Ontario is reducing red tape in the auto industry.

Speaking at the Automotive Parts Manufacturers Association Conference at Caesars Windsor on Wednesday, Minister of Economic Development, Job Creation and Trade Todd Smith has announced some regulation changes designed to reducing barriers.

The province will exempt auto plants from having to be regulated as a gas station when they only need to fill their vehicles with a few litres of gas.

It is also increasing the threshold for companies to do construction projects around the plant, from $50,000 up to $250,000, without having to notify the Ministry of Labour.

Smith says every piece of red tape the province gets rid of, is another dollar saved and another job created.

"Today's announcement really is all about removing some of that over-regulation that is making it difficult for the auto manufacturers  and those in the sector to be as competitive as they possible can be."

He says every little bit matters pointing out some of the regulation are just "nuisances" that end up costing time and money.

"I think it is going to save millions of dollars," he says.


Ontario Minister of Economic Development Todd Smith speaks at the Association of Parts Manufacturers Association conference in Windsor.
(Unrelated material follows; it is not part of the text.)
DFT results

When AmCdO7SbTi in Imma, #74 is calculated with r2SCAN shifted to the HSE06 gap, the real part of the refractive index for E ∥ a at 589 nm is 2.16, the refractive index n along [010] at λ = 589 nm is 2.24 and the index of refraction along c at a wavelength of 589 nm is 2.13.

We ran r2SCAN shifted to the HSE06 gap on O7Pr3Ta in Cmcm, #63 and found that its real part of the refractive index for E ∥ a at 589 nm is 2.10, its refractive index n along [010] at λ = 589 nm is 2.09 and its index of refraction along c at a wavelength of 589 nm is 2.08.

We ran r2SCAN shifted to the HSE06 gap on Cl2F4K2Ru in C2/m, #12 and found that its refractive index at 9° from [001] at a wavelength of 589 nm is 1.57, its n (λ = 589 nm, E nearly ⊥ bc) is 1.57 and its refractive index n along [010] at λ = 589 nm is 1.78.

We ran r2SCAN shifted to the HSE06 gap on NaTlMg2Cl8 in P2/m and found that its refractive index at 30° from [001] at a wavelength of 589 nm is 1.88, its refractive index n along [010] at λ = 589 nm is 1.95 and its refractive index n at 31° from [100] (λ = 589 nm) is 1.96.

June 12, 2019 (Photo by AM800's Teresinha Medeiros)


APMA President Flavio Volpe likes the changes.

"This government has made a commitment to talk to us about all of the smaller incremental pieces while we work on the bigger ones," says Volpe. "We may not land a Chinese automaker, we may not land a French automaker, there is no reason we can't spend the two-three years in between making changes like these really simple ones."
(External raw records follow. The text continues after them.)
| crystal | symmetry | case | theory | result |
|---|---|---|---|---|
| Cs₂PbTe₂ (111) surface | P1̄ | - | r²SCAN | specific surface energy 0.1 J/m^2 |
| BaCa4Te5 | R-3m | Te vacancy | the study of a defect (r2SCAN+rVV10, against HSE06's band edges) | E_form (mid-gap Fermi level, growth conditions favoring the defect) -0.11 eV |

MnP-type nickel monosilicide, (101)-oriented single crystal, current direction [010], completely diffuse boundary scattering at the surfaces
functional: r2SCAN + a Boltzmann size-effect model
remark: not checked against measurements; its bulk resistivity comes from a calculation that missed its lab check
thin-film resistivity at 295 K (5 nm thick): 20.8 μΩ cm
thin-film resistivity at 295 K (10 nm thick): 15.4 μΩ cm
thin-film resistivity at 295 K (20 nm thick): 12.3 μΩ cm

hcp zinc (P6_3/mmc), single-crystalline, (11-20) top surface, in-plane current with I ⟂ [1-100], specularity parameter p = 0 at all surfaces
functional: r2SCAN + a Boltzmann size-effect model
thin-film resistivity at 295 K (5 nm thick): 14.6 μΩ cm
thin-film resistivity at 295 K (10 nm thick): 11.2 μΩ cm
thin-film resistivity at 295 K (20 nm thick): 9.36 μΩ cm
First-principles data

RbIn4I5 in I4/m, (100) surface, 10.9 Å film
functional: TASK
electron affinity: 1.5 eV

Zr₅CdPb₃ in P6₃/mcm, neutral Cd-on-Pb antisite defect, calculated in a cell of 36 atoms
functional: r²SCAN
mean outward shift of the defect site's first shell of neighbours: -0.015 Å
largest shift of a host atom: 0.108 Å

He says small changes, add up.

"This minister has charged his department and other departments, energy and labour, to say while we are all hanging around waiting for the lottery win, why don't we try to make 10, 20, 30 dollars at a time and we like that."

The auto sector employs over 100,000 people directly in Ontario in auto assembly and part manufacturing.  It contributes almost $14-billion to Ontario's economy.